Northern artists must organize
Workshop reveals potential and promise for future Northern jewellery manufacturing

Dane Gibson
Northern News Services

NNSL (Mar 26/99) - There are 3,500 artists and carvers in the North who will miss the diamond train if they don't organize right now.

Yellowknife jewelry-maker Francois Thibault attended a conference March 14-15 at the Explorer Hotel with a variety of international diamond jewelry manufacturers, including Doug Spence of Spence Diamonds and Norbert Brinkhaus of Brinkhaus Jewellers.

He said he now realizes the enormous value-added opportunity diamonds represent to Northern artists -- an opportunity that will pass them by if they don't have a plan in place.

"I'd like to form an association of interested artists and carvers right away. That way, until more training is done, we'll have a bank of designs that manufacturers can choose from," Thibault said.

"This is the only way to show the production houses that we're professionals, ready to embark on Canada's newest adventure."

Thibault called the 3,500 Northern artists currently producing in the Canadian Arctic the "largest pool of untapped designers in the world."

He points out that a gem-quality diamond on its own isn't much -- it has to be mounted in a unique setting that highlights the natural beauty of the stone. Production houses rely on artists to design those settings.

"It's time for the talent in the North to rise and shine. This is a wake-up call for all Northern Canadian carvers, artists and jewellery makers," Thibault said.

After forming an association, Thibault envisions finding funding to set up small casting operations in Northern communities throughout the Arctic.

"Setting up casting operations across the North would not only be beneficial as an educational tool, but it would create a small cottage industry that the bigger jewellery production houses could use as a design bank for original aboriginal work," Thibault said.

"All you need to capitalize on this is imagination and creativity, which is something the North has ample amounts of."

Diavik vice-president of commercial, Jim Sharpe, was at the symposium mostly as an observer.

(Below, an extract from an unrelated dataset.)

0.7167], ["O", 0.1961, 0.0777, 0.7467], ["Y", 0.284, 0.7023, 0.6828], ["Y", 0.6572, 0.1463, 0.7112], ["O", 0.982, 0.4434, 0.6292], ["N", 0.8054, 0.9791, 0.8425], ["Y", 0.0157, 0.0299, 0.8312], ["Y", 0.7122, 0.2745, 0.9282], ["O", 0.3454, 0.9023, 0.8905], ["Y", 0.626, 0.5558, 0.8705], ["Y", 0.0245, 0.0183, 0.9418], ["O", 0.8106, 0.1643, 0.5154], ["O", 0.8273, 0.5441, 0.6642], ["Y", 0.6726, 0.6114, 0.6986], ["Si", 0.6951, 0.5244, 0.7833], ["O", 0.0167, 0.9031, 0.8897], ["Y", 0.1399, 0.2621, 0.7706], ["O", 0.2503, 0.3627, 0.8818]]}, "definitions": "The barrier for holes is the channel's valence edge less the insulator's, and that for electrons is the insulator's conduction edge less the channel's. By our own rule, the glass's valence edge passes over one filled level for every 20 anions, which in oxides usually puts it 0.2 to 0.7 eV under the highest, and with nitrogen can put it further. Its conduction edge passes over up to as many empty levels that are spread over fewer than ten atoms.", "run_times": ["r²SCAN and HSE06 on the channel's crystal in our DFT code (8 atoms): 279 s on 16 vCPUs (AMD EPYC).", "melt, quench and vibrations of the glass with PET-MAD, 6 runs (107 atoms): 1,615 to 1,729 s each on 4 vCPUs (Intel Xeon).", "r²SCAN relaxation of the glass in our DFT code, 6 runs (107 atoms): 178 to 528 s each on 16 vCPUs (AMD EPYC, Intel Xeon).", "levels of the glass in our DFT code, once with HSE06 and twice with dielectric-dependent PBE0, 6 runs (107 atoms): 208 to 391 s each on 16 vCPUs (AMD EPYC, Intel Xeon).", "melt and quench of the insulator on the channel with PET-MAD, 10 runs (245 atoms): 711 to 1,423 s each on 16 vCPUs (Intel Xeon).", "r²SCAN relaxation of the stack in our DFT code, 10 runs (245 atoms): 233 to 902 s each on 16 vCPUs (AMD EPYC, Intel Xeon)."]}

Diavik is a rough diamond producer, which means they sit on top of the value-added pipeline.

From the rough stage, which is a more than a $7- billion industry, the value-added diamond machine picks up about $50 billion along the way.

"We think it's right to look at the potential for value-added but our own experience is it's pretty hard to break into. In the North, you're starting from zero," Sharpe said from his office in Calgary.

"Each value-added stage represents a big jump, and each jump represents a whole new set of risks and issues. Just having a diamond mine isn't a passport to creating jewelry from the diamonds mined there. There's many stages involved."

That said, Sharpe is cautiously optimistic about the creation of a Northern jewellery manufacturing sector and he agreed that Thibault is on the right track.

"There's a base of creative people up there and a tradition of Northern craftsmanship that companies in the south are aware of. I have no-doubt something will be happening in the manufacturing area," Sharpe said."

Yellowknife's Nexus Group organized the event as an industry building task.

"Participants indicated that it's quite clear we can't go large-scale or compete at the lower end of the jewelry manufacturing market. You'd have to produce large volumes with little lead time," Nexus Group president Peter Allen said.

"The major opportunities lie in the middle and high-end markets. It's an area that relies on world-class designs, low-volume and a high service element."

He said the importance of a Northern jewelry manufacturing sector lies in the fact that a combination of industries can converge together.

"Diamond jewelry is one of the areas that combines the skills of the Northern artist, the product of the mines and the experience of the Northern landscape and people (tourism) into a single, integrated industry," Allen said.